Each represents meaningful advancements in the implementation of financial planning. Linking them into a cohesive three-stage model is the basis for a new category of financial planning software integrated with investment management.
It has been a true honor and privilege to work with Paul. My parting hope is that Paul will have a fantastic retirement but still periodically share his profound ideas and models for the betterment of investors.
Thomas Idzorek, CFA, is chief investment officer, retirement, at Morningstar Investment Management LLC. He is a member of the editorial board of Morningstar magazine.
[1] Ibbotson, R.G., and Kaplan, P.D. 2000. “Does Asset Allocation Policy Explain 40, 90, or 100 Percent of Performance?” Financial Analysts Journal, Vol. 56, No. 1, PP. 26-33.
[2] Kaplan, P.D. 2008. “Why Fundamental Indexation Might—or Might Not—Work.” Financial Analysts Journal, Vol. 64, No. 1, PP. 32-39.
[3] Kaplan, P.D. 2012. Frontiers of Modern Asset Allocation. John Wiley & Sons.
[4] Paul’s work on the “kappa” was done jointly with James Knowles. I may have contributed to what I called “pain pools,” but like much of the time, the heavy lifting was up to Paul.
[5] See Ibbotson, R.G., Diermeier, J.J. & Siegel, L.B. 1984. “The Demand for Capital Market Returns: A New Equilibrium Theory.” Financial Analysts Journal, Vol. 40, No. 1, PP. 22–33.
[6] See Idzorek, T.M., Kaplan, P.D. & Ibbotson R.G. 2023. “CAPM, APT, and PAPM.” Working paper.

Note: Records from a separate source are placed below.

Formula & Symmetry & Case & Theory & Remark & Result & experiment \\
\hline
ordered Cd0.5Zn0.5HfO3 & R3 & - & DFT (r2SCAN) & - & volume 12.3 A^3/atom & - \\
S4Ta3 & P6_3/m & - & SevenNet-l3i5 (machine-learned potential) & - & compression modulus 92 GPa & - \\
zinc-blende aluminum nitride & - & +1.5% uniaxial strain along [111] & PBE+D4 & - & strain energy Es 3.029 meV/atom; σ (uniaxial, tension positive) 6.328 GPa & - \\
ordered MoS1.5Te0.5 & Imm2 & +0.8% uniaxial strain along [100] & PBE+D3(BJ) & - & computed bandgap 0.35 eV & - \\
Sr2ScTaO6 & Amm2 & - & vdW-DF & - & CBM effective mass 0.47 m0 & - \\
ScAlN2 & P4/mmm & on the lattice of ScGaN2 & PET-OMAD-S (machine-learned potential) & - & elastic tensor component C44 180.2 GPa & - \\
tantalum pentoxide & I4/mmm & at 2.5 GPa & DFT (PBEsol) & - & relative change in volume ΔV/V0 -1.624 % & - \\
dicobalt boride & I4/mcm & - & DFT (PBE) & - & density of states N(E) averaged over approximately EF ± 0.2 eV 1.037 states/eV per atom; spin polarisation near the Fermi level -48.50 %; maximum local spin moment 0.881 Bohr magnetons & ordered moment 0.8 μB (tetragonal CuAl2-type, for Co) \\
ordered Mg0.4Cd0.6Se0.2Te0.8 & R3m & - & DFT (PBE) & - & computed bandgap 0.61 eV & - \\
ThGa12 & Fm-3m & - & PET-OMat-S (machine-learned potential) & - & wavenumber of the lowest-lying optical phonon at the Brillouin zone centre (negative if imaginary) -80.07 1/cm & - \\
BaHfO6RuSr & F-43m & - & DFT (PBE) & - & volume 13.6 A^3/atom & - \\
Ge6SiSn5 & P31m & -1% biaxial strain in the (0001) plane & GFN1-xTB (tight binding) & - & volume 26.9 A^3/atom & - \\
O4PtRh & Pmmm & +2.4% biaxial strain in the (001) plane & DFT (PBEsol) & - & density of states N(E) averaged over approximately EF ± 0.4 eV 0.637 states/eV per atom & - \\
rhodium dioxide & Fm-3m & - & DFT (PBEsol) & - & ρ 7.872 g/cc; ⟨dNN⟩ 2.099 Å; lattice parameter along the a axis 4.846 Å; shortest Rh nearest-neighbor distance 2.099 Å & RhO2 (P42/mnm): density 7.19 g/cm³ \\
CeZr3 & Pm-3m & - & revPBE & - & volume 25.1 A^3/atom & - \\
CoAg & P63/mmc & no spin & DFT (PBE) & - & ΔE vs. the FM-initialized calculation 382.3 meV per Co atom & - \\
3R-MoSSe & R3m & -2% biaxial strain in the (0001) plane & HSE06@PBE & - & computed direct band gap 2.370 eV & - \\
W2NiCuAl4 & P4/mmm & - & DFT (PBE) & - & computed bandgap 0.00 eV & - \\
Au2In3Pd2Sn & Amm2 & -1.2% uniaxial strain along [001] & DFT (LDA) & - & lattice parameter along the a axis 4.278 Å; b-axis length 6.863 Å; unit-cell edge length c 20.55 Å; ρ 11.78 g/cc; ⟨dNN⟩ 2.737 Å; smallest first-neighbour distance of indium 2.732 Å & - \\
BiAsSeTe2 & - & sheet & DFT (LDA) & - & computed direct band gap 0.851 eV & - \\
ordered GeS0.5Se0.25Te0.25 & Pm & Pm order with 67% unlike pairs & rev-vdW-DF2 & - & energy per atom referenced to the Pm-ordered phase with 22% unlike pairs -0.534 meV/atom & - \\
NbO8Si2Y & I-4 & - & SevenNet-l3i5 (machine-learned potential) & - & formation energy -2.80 eV/atom & - \\
dimolybdenum nitride & I4_1/amd & +2% biaxial strain in the (110) plane & DFT (PBE) & - & density of states N(E) averaged over approximately EF ± 0.2 eV 0.721 states/eV per atom; strain energy Es 13.45 meV/atom; ⟨σ∥⟩ (tension positive) 8.927 GPa & - \\
Fe2NiPt & P2/m & - & DFT (PBE) & - & magnetic moment per atom 1.62 μB per atom & - \\
Ba2NbO6Ti & P4/mmm & on the lattice of Sr2TiNbO6 & DFT (PBEsol) & - & density of states N(E) averaged over approximately EF ± 0.2 eV 0.188 states/eV per atom & - \\
Bi2CaPd4Zr & R-3m & +0.5% biaxial strain in the (0001) plane & DFT (PBEsol) & - & lattice parameter along the a axis 4.792 Å; unit-cell edge length c 23.87 Å; ρ 10.23 g/cc; ⟨dNN⟩ 2.781 Å; smallest first-neighbour distance of bismuth 2.801 Å; longest Bi bond length in the first coordination shell 3.459 Å & - \\
Co3Fe2Ni6Pt & Pm & -2% biaxial strain in the (010) plane & DFT (PBEsol) & doubtful & strain energy Es 7.891 meV/atom & - \\
ordered Zr0.5Ti0.5O2 & P-4m2 & at 8 GPa & DFT (PBE) & - & computed bandgap 2.43 eV & Zr0.5Ti0.5O2 (alloy, Pbcn) at ambient pressure: band gap 3.65 eV (diffuse reflectance at room temperature) \\
B3In2P5 & Imm2 & - & DFT (r2SCAN) & - & computed direct band gap 0.589 eV & - \\
MgMn3Na2O8 & R-3m & - & DFT (LDA) & - & maximum local spin moment 2.630 Bohr magnetons & - \\
AlNbO8TaY & P2 & - & DFT (r2SCAN) & - & formation energy -3.30 eV/atom & - \\
cubic LaAlO3 & Pm-3m & +1.5% uniaxial strain along [110] & PBE+D3 & - & volume 11.0 A^3/atom & unstrained LaAlO3 (Pm-3m): volume 11.11 Å³/atom (diffraction) \\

[7] Ibbotson, R.G., et al. 2018. Popularity: A Bridge Between Classical and Behavioral Research. CFA Institute Research Foundation.
[8] Idzorek, T.M. & Kaplan, P.D. 2023. Lifetime Financial Advice: A Personalized Optimal Multi-Level Approach. CFA Institute Research Foundation. Forthcoming.
[9] In addition to the monograph, see Kaplan, P.D. and Idzorek, T.M. 2023. “Joining Lifecycle Models With Mean-Variance Optimization.” Working paper.